Best uses for grinding, PvP, and sea beasts

For grinding, the appeal is that you never have to land. Fly over a pack, spam moves, and let the healing keep you topped off so you can chain fights without downtime. Full form’s larger hitboxes make clearing groups quicker when you want them.
In PvP, the combo flexibility is the edge. Stay in Hybrid, mix sword and fighting-style hits into your Phoenix moves for combos that are hard to read, and if you drop low, fly out of range and regenerate before re-engaging. That “stay out, heal, come back” loop is brutal to fight against.
Against sea beasts, both forms shine. Full Phoenix lets you park in close and spam wide, hard-hitting moves, and the moment you want to poke from range or reset, you flip back to Hybrid and pull out a weapon. With the healing factor running underneath, sustained boss fights become a matter of patience rather than survival.
Stay airborne in Hybrid and use Phoenix Rebirth to heal out of range, then dive back in with sword or fighting-style combos — the fly-heal-combo loop is what makes Phoenix so hard to punish.
Do not mix this with other Phoenix builds
Stick to what this version actually does — the forms, moves, healing, and combo access covered above — and you won’t get tripped up by mechanics that were never part of Haze Seas.
What to check next in Haze Seas

If Phoenix has you digging into the reworked roster, a few things are worth a look next. Dragon has its own Hybrid form worth comparing, and the wider list of reworked fruits in Haze Seas will tell you where Phoenix ranks against the rest. Since Hybrid lets you weave in weapons, it’s also worth lining up the best fighting styles and swords to pair with Phoenix for grinding and PvP.
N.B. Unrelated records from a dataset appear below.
When ordered Hf0.6Zr0.4N (R-3m, #166) (-1% biaxial strain in the (0001) plane) is calculated with WC, the mean density of states in a window of roughly ±0.2 eV centred on EF is 0.331 states/eV per atom.
When Al4Sr (I4/mmm) is measured, the density is 2.948 g/cm³ (X-ray density) and a = 4.459 Å (BaAl4 type). We ran PBEsol on Al4Sr (I4/mmm, #139) and found that its density is 2.985 g/cm3, its mean nearest-neighbour distance is 2.779 Å, its unit-cell parameter a is 4.406 Å, its lattice parameter c is 11.21 Å and its first-shell ⟨d⟩ at the Al site is 2.660 Å.
When Ba2EuSi6 (P-3m1) is calculated with PBEsol, the largest atomic spin magnetic moment is 6.469 μB.
We ran PBE on Sn2TiN4 (I-42d, #122) and found that its average electron effective mass is 0.45 m₀.
When ZrSc2BaS4 (C2/m, #12) is calculated with MACE-MPA-0 (machine-learned potential), the heat of formation is -1.7 eV atom⁻¹.
When Ti5MoAl10 (P4mm) is calculated with r2SCAN, the heat of formation is -0.4 eV atom⁻¹.
We ran r2SCAN on Ni2Pt3CoSi3 (P3m1, #156) and found that its mean density of states in a window of roughly ±0.2 eV centred on EF is 0.411 states/eV per atom, its electron spin polarization in an energy window around EF is -25.15 % and its largest atomic spin magnetic moment is 2.108 μB.
We ran SCAN on BiRuLa2O6 (R3) and found that its net spin moment is 0.1 μB/atom.
Experiment gives unstrained SiC (6-layer polytype, P63mc) a volume of 10.36 Å³/atom (diffraction). When 6H-SiC (P63mc) (-0.5% uniaxial strain along [11-20]) is calculated with PET-MAD-S 1.6 (machine-learned potential), the cell volume per atom is 10 Å^3/atom.
When pyrite-type platinum diphosphide (Pa-3, #205) is calculated with MACE-MPA-0 (machine-learned potential), the GH is 106.9 GPa, the VRH Young's modulus is 268.3 GPa, the C11 is 392.1 GPa, the C12 is 77.25 GPa, the C44 is 82.17 GPa and the Poisson's ratio νH in the Hill approximation is 0.255.
We ran MACE-MPA-0 (machine-learned potential) on AlBN2 (P3m1, #156) (remark: doubtful: it includes the strain energy of another functional's geometry) and found that its heat of formation is -0.6 eV atom⁻¹.
Experimentally, unstrained Si3N4 (P63/m) has a volume of 10.39 Å³/atom (200 K, diffraction). We ran SevenNet-0+D3(BJ) (machine-learned potential) on beta-silicon nitride (+2% biaxial strain in the (10-10) plane) and found that its cell volume per atom is 11 Å^3/atom.
When SnZrPb2O6 (P4mm, #99) (at 7.5 GPa) is calculated with HSE06@PBE, the calculated energy gap is 3.5 eV.
As measured, unstrained Sn4Ni3 (C2/m) has a band gap of 0 eV (metallic, no gap). We ran LDA on Sn4Ni3 (C2/m, #12) (-2% biaxial strain in the (100) plane) and found that its calculated energy gap is 0.0 eV.
When ordered InP0.4As0.4Sb0.2 (I-4m2, #119) is calculated with PBEsol, the heat of formation is -0.1 eV atom⁻¹.
When CaB2MnO6 (R-3) is calculated with PBE+U, the cell volume per atom is 10 Å^3/atom.
When Hf2ZrTiO8 (P-42m) (-4.5% biaxial strain in the (001) plane) is calculated with PBE, the mean in-plane stress σ∥ (positive = tensile) is -22.72 GPa.
We ran GLLB-SC on KSrCO3F (P-6m2) (-1% biaxial strain in the (0001) plane) and found that its average electron effective mass is 0.65 m₀.
We ran PET-OMAD-S+D3(BJ) (machine-learned potential) on ordered Mg0.5Cd0.5SnO3 (R3, #146) (+4.5% uniaxial strain along [0001], other dimensions held) and found that its E(ε) − E(0) is 13.46 meV per atom and its σ_uniaxial (tensile > 0) is 7.932 GPa.
We ran WC on Al2RhRu (Pm, #6) (remark: doubtful: it includes the strain energy of another functional's geometry) and found that its relative energy E_rel (reference: P2/m structure) is -3.40 meV per atom.
When ordered In0.25Al0.75N (Cm, #8) (-1.5% uniaxial strain along [010]) is calculated with r2SCAN, the calculated energy gap is 2.7 eV.
We ran LAK on NbTa2C3 (Immm, #71) and found that its mean density of states in a window of roughly ±0.2 eV centred on EF is 0.298 states/eV per atom.
We ran PBE on Zn3SiO5 (P4/nmm, #129) (+0.5% biaxial strain in the (001) plane) and found that its average electron effective mass is 0.27 m₀.
We ran PBE on AuInSb2 (P-4m2, #115) and found that its heat of formation is 0.0 eV atom⁻¹.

Frequently Asked Questions
Is Phoenix good in Haze Seas after the rework?
Yes. It’s one of the strongest fruits in the current build — fast flight, self-healing, and open combo routes make it excellent for grinding, PvP, and sea beast fights alike.
Do you need to awaken or upgrade Phoenix for the reworked moves?
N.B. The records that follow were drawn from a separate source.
ZrSe2 (P63/mmc), I atom occupying a Se lattice site (ISe) (site 2 of 2), 1/24 substitution | rVV10 | substitution energy -0.3 eV
ordered Ba0.5Sr0.5Au2 (P6/mmm) | PET-OMat-S (machine-learned potential) | formation energy -0.8 eV per atom
YbGa (110) (Pm-3m), 7.5 Å thick film | PBEsol (remark: doubtful: two programs disagree under PBEsol) | density of states within about 0.2 eV of the Fermi level 0.643 states/eV per atom
LuCuZnAs2 (11-20) (P3m1), 6.0 Å thick film | PBEsol | electron affinity 4.1 eV
Zr2V3Ru (10-10) (P63/mmc), 13.6 Å thick film | SG4 | computed band gap 0.0 eV
Ru5Rh (P-6m2) | HSE06 | density of states within about 0.4 eV of the Fermi level 0.694 states/eV per atom
Ag2ZnCl4 (I-4) | GW (G₀W₀@r²SCAN) | computed widest gap near the Fermi level 4.204 eV | computed gap between filled and empty levels 4.204 eV
TaWMoSe6 (Cm), neutral Mo-on-Se antisite (site 3 of 6), 27-atom cell, from the pure elements | rVV10 | formation energy 3.9 eV
IrWO5 (Amm2), neutral O monovacancy (VO) (next to 1 Ir and 1 W), calculated in a cell of 28 atoms | PBEsol | density of states within about 0.4 eV of the Fermi level 0.314 states/eV per atom
Y8Pt3PSe4 (R-3m), neutral Y vacancy (next to 3 Pt and 3 Se), 32-atom cell, from the pure elements | PBEsol | formation energy 2.7 eV
Zr3C2O (C2/m), F atom occupying an O lattice site (FO), 1/6 substitution | r²SCAN+rVV10 | substitution energy 1.3 eV
HfZr4C4N (001) (I4/mmm), 11.6 Å thick film | PBEsol | density of states within about 0.2 eV of the Fermi level 0.189 states/eV per atom
Ga2GeO5 (010) (Cmcm), 9.8 Å thick film | HISS | electron affinity 4.7 eV
LiMgBN2 (100) (I-4m2), 11.3 Å thick film | r2SCAN | ionization potential 5.0 eV
Ag2CuPS4 (I-4), As atom occupying a P lattice site (AsP), 1/4 substitution | PET-MAD-S 1.6 (machine-learned potential) | substitution energy 0.9 eV
Ir, substitutional Re (ReIr), 3.7% Re doping | PBEsol (remark: doubtful) | density of states within about 0.4 eV of the Fermi level 0.798 states/eV per atom
WTiO4 (Pmc21) | r2SCAN | lattice constant a 3.900 Å | lattice constant b 9.112 Å | lattice constant c 5.526 Å | density 5.001 g/cm³ | mean distance to the nearest neighbour 1.856 Å | shortest distance between two atoms 1.770 Å
Rh6In3B2Sn2 (P-62m), neutral Rh vacancy, 26-atom cell | HISS | density of states within about 0.4 eV of the Fermi level 0.278 states/eV per atom
monoclinic V6C5 (C2/m), neutral C monovacancy (v_{C}) (site 1 of 3), calculated in a cell of 33 atoms | HSE06 | density of states within about 0.4 eV of the Fermi level 0.335 states/eV per atom
Cr2Pd9Sb (P4/mmm), neutral antisite Sb on the Pd sublattice (SbPd) (site 1 of 4), calculated in a cell of 24 atoms | HSE06 | density of states within about 0.4 eV of the Fermi level 0.460 states/eV per atom | spin polarisation near the Fermi level 22.10 % | largest spin moment on one atom 3.639 μB
Y5Ta2O12 (C2/m) | r2SCAN | mean distance from Ta to its 6 nearest neighbours 2.019 Å
cubic perovskite BaNbO3 (Pm-3m), Gd atom occupying a Ba lattice site (GdBa), 1/8 substitution | PET-OMat-S (machine-learned potential) | substitution energy 1.1 eV
Ni3AgIn2 (P-6m2), neutral Ni vacancy, 36-atom cell, from the pure elements | r2SCAN | formation energy 0.9 eV
Fr8HfZrTe8 (Amm2) | PET-MAD-S 1.6 (machine-learned potential) | transverse speed of sound in a polycrystal 0.723 km/s | elastic Debye temperature 64.61 K
ScAg2Zn (110) (P4mm), 9.4 Å thick film | r²SCAN+D3(BJ) | surface energy 1.3 J/m²
ScRu2RhGa4 (R-3m), Ge atom occupying a Ga lattice site (GeGa) (next to 6 Ga, 3 Rh, 4 Ru and 1 Sc), 1/16 substitution | PBEsol | density of states within about 0.4 eV of the Fermi level 0.333 states/eV per atom
Ca2La3Ir2 (110) (C2/m), 3.7 Å thick film | vdW-DF2 | work function 1.9 eV
chalcopyrite CuGaSe2, Ni atom occupying a Ga lattice site (NiGa), 1/10 substitution | PBE0 (remark: doubtful) | computed widest gap near the Fermi level 0.812 eV | computed gap between filled and empty levels 0.812 eV [measured: undoped CuGaSe2 (I-42d): band gap 1.6 eV]
ZrPtIn (F-43m), neutral In monovacancy (VIn), vs. pure elements, 24 atoms/cell | PBEsol | formation energy 2.7 eV
ordered NiSe1.5S0.5, neutral antisite Ni on the Se sublattice (NiSe) (site 3 of 3) in a sheet, vs. pure elements, 36 atoms/cell | rMS-RPBEl (remark: doubtful: it includes the strain energy of another functional's geometry) | formation energy 1.6 eV
ZrTa2SiC4 (P3m1), Y atom occupying a Zr lattice site (YZr), 1/4 substitution | optB88-vdW (remark: doubtful: it includes the strain energy of another functional's geometry) | substitution energy 0.7 eV
Li2Sn2Se3 (P-1), Ga atom occupying a Sn lattice site (GaSn), 1/10 substitution | MS-B86bl (remark: doubtful: it includes the strain energy of another functional's geometry) | substitution energy 0.7 eV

No. Phoenix comes fully reworked the moment you eat the fruit — there’s no separate upgrade method or unlock step to get the reworked move set.
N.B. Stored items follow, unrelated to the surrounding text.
{"formula": "cubic antiperovskite Ca3NSb", "case": "arsenic substitutional on antimony (As_{Sb}), on 1 of 7 sublattice sites", "xc": "DFT-PBEsol", "substitution energy E_sub [eV]": 0.12}
{"formula": "Al3PAsSb", "sg": "Cm, No. 8", "case": "germanium substitutional on antimony (Ge_{Sb}), on 1 of 6 sublattice sites", "xc": "DFT-PBEsol", "remark": "doubtful", "substitution energy E_sub [eV]": 0.64}
{"formula": "Si2GeO6", "sg": "C2, No. 5", "case": "gallium substitutional on silicon (Ga_{Si}), on 1 of 8 sublattice sites", "xc": "PW91", "remark": "doubtful: it includes the strain energy of another functional's geometry", "substitution energy E_sub [eV]": 5.60}
{"formula": "SnSi4C2Ge3", "sg": "Cm", "case": "Sb substituting for Ge (site 3 of 3), 1 in 9", "xc": "MACE-MPA-0 (machine-learned potential)", "remark": "doubtful: it relaxed to a cell whose proportions differ from the given one's by over 8%", "substitution energy E_sub [eV]": 0.24}
{"formula": "Sb2SeTe2", "sg": "R3m, No. 160", "case": "silicon substitutional on antimony (Si_{Sb}) (next to 3 Se and 3 Te), on 1 of 14 sublattice sites", "xc": "PET-OMat-S+D3(BJ) (machine-learned potential)", "substitution energy E_sub [eV]": 0.42}
{"formula": "In2Ga2AsSb3", "sg": "P1, No. 1", "case": "aluminum substitutional on gallium (Al_{Ga}) (next to 4 Sb), on 1 of 8 sublattice sites", "xc": "DFT (LDA)", "remark": "doubtful: it includes the strain energy of another functional's geometry", "substitution energy E_sub [eV]": -0.05}
{"formula": "CaAgP", "sg": "P-62m", "case": "Zn substituting for Ag, 1 in 9", "xc": "DFT-PBEsol", "substitution energy E_sub [eV]": 0.71}
{"formula": "GeSiCSn", "sg": "R3m, No. 160", "case": "antimony substitutional on germanium (Sb_{Ge}) (3-fold site), on 1 of 8 sublattice sites", "xc": "PET-MAD-S 1.6 (machine-learned potential)", "substitution energy E_sub [eV]": 0.93}
{"formula": "Pb6S5Se", "sg": "P2/m", "case": "In substituting for Pb (site 1 of 4), 1 in 12", "xc": "optB88-vdW", "remark": "doubtful: it includes the strain energy of another functional's geometry", "substitution energy E_sub [eV]": 0.75}
{"formula": "SnGe", "sg": "Imm2", "case": "As substituting for Ge (site 3 of 5), 1 in 15", "xc": "MACE-MPA-0 (machine-learned potential)", "substitution energy E_sub [eV]": 0.00}
{"formula": "TaWS4", "sg": "P-6m2, No. 187", "case": "phosphorus substitutional on sulfur (P_{S}) (next to 3 Ta), on 1 of 16 sublattice sites", "xc": "DFT-PBEsol", "remark": "doubtful: it includes the strain energy of another functional's geometry", "substitution energy E_sub [eV]": 2.21}
{"formula": "Ti2MoSi6", "sg": "C222, No. 21", "case": "vanadium substitutional on molybdenum, on 1 of 4 sublattice sites", "xc": "PET-OMat-S (machine-learned potential)", "substitution energy E_sub [eV]": 0.15}
{"formula": "HfTi2N3", "sg": "I4/mmm, No. 139", "case": "lead substitutional on hafnium (Pb_{Hf}), on 1 of 5 sublattice sites", "xc": "PET-MAD-S 1.6 (machine-learned potential)", "substitution energy E_sub [eV]": 7.89}
{"formula": "copper aluminum ditelluride (CuAlTe2)", "sg": "R-3m, No. 166", "case": "cadmium substitutional on copper (Cd_{Cu}), on 1 of 7 sublattice sites", "xc": "SCAN", "remark": "doubtful: it includes the strain energy of another functional's geometry", "substitution energy E_sub [eV]": -0.52}
{"formula": "Ge3Si3N8", "sg": "C2, No. 5", "case": "gallium substitutional on germanium (Ga_{Ge}) (site 2 of 2), on 1 of 6 sublattice sites", "xc": "DFT (LDA)", "substitution energy E_sub [eV]": 0.84}
{"formula": "Sc6InAlC2", "sg": "P4/mmm, No. 123", "case": "tungsten substitutional on scandium (W_{Sc}) (site 3 of 3), on 1 of 18 sublattice sites", "xc": "DFT-PBE", "remark": "doubtful: it includes the strain energy of another functional's geometry", "substitution energy E_sub [eV]": 1.71}
{"formula": "Pb4S2SeTe", "sg": "R3m, No. 160", "case": "bromine substitutional on selenium (Br_{Se}), on 1 of 4 sublattice sites", "xc": "DFT-r2SCAN", "substitution energy E_sub [eV]": 0.20}
{"formula": "Ta3Mo2C5", "sg": "C2/m, No. 12", "case": "niobium substitutional on tantalum (Nb_{Ta}) (site 1 of 2), on 1 of 9 sublattice sites", "xc": "PET-MAD-S 1.6 (machine-learned potential)", "remark": "doubtful: the cells may differ in a second way, such as a distortion that only some of them made, so their differences needn't come from the stated change", "substitution energy E_sub [eV]": -0.07}
{"formula": "RuAl", "sg": "P4/mmm", "case": "Au substituting for Ru, under +3% of biaxial strain in the (001) plane, 1 in 16", "xc": "PET-MAD-S 1.6 (machine-learned potential)", "substitution energy E_sub [eV]": -0.44}
{"formula": "Cd6SSe3Te2", "sg": "P3m1, No. 156", "case": "bromine substitutional on tellurium (Br_{Te}) (site 2 of 2), on 1 of 6 sublattice sites", "xc": "AM05", "remark": "doubtful: it includes the strain energy of another functional's geometry", "substitution energy E_sub [eV]": 0.17}
{"formula": "Al4As3P", "sg": "P-43m, No. 215", "case": "nickel substitutional on aluminum (Ni_{Al}), on 1 of 16 sublattice sites", "xc": "DFT-PBE", "remark": "doubtful", "substitution energy E_sub [eV]": 2.23}
{"formula": "Hf2ZrC3", "sg": "P-3m1, No. 164", "case": "tungsten substitutional on zirconium (W_{Zr}), on 1 of 4 sublattice sites", "xc": "DFT-PBE", "substitution energy E_sub [eV]": 1.62}
{"formula": "GaAlSb2", "sg": "R3m, No. 160", "case": "germanium substitutional on gallium (Ge_{Ga}), on 1 of 7 sublattice sites", "xc": "DFT-PBE", "substitution energy E_sub [eV]": 0.97}
{"formula": "Pt4Te7S", "sg": "P3, No. 143", "case": "selenium substitutional on tellurium (Se_{Te}) (site 2 of 3), on 1 of 21 sublattice sites", "xc": "rVV10", "substitution energy E_sub [eV]": 0.11}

What is the difference between Hybrid and Full Phoenix?
Hybrid is the default state and keeps full access to swords and fighting styles for combos. Full Phoenix uses the new model, flies about twice as fast, and makes your moves bigger and harder-hitting — but you can’t switch weapons while transformed. You can drop back to Hybrid whenever you want a weapon.
Can Phoenix use swords and fighting styles?
Yes, in Hybrid form. You can swing a sword or use a fighting style at the same time as your Phoenix moves, even while flying, which is the core of its combo game. Full form locks you to the Phoenix kit until you switch back.
Are Phoenix mastery requirements, cooldowns, and damage numbers confirmed?
Exact damage figures, cooldowns, mastery requirements, and any energy or stamina costs aren’t nailed down yet, and the fruit’s precise drop chance or trade value isn’t set in stone either — fruits generally spawn on a roughly 60-minute cycle and despawn if left uncollected. Treat any hard stats as subject to change and go by what the forms and moves actually do in-game.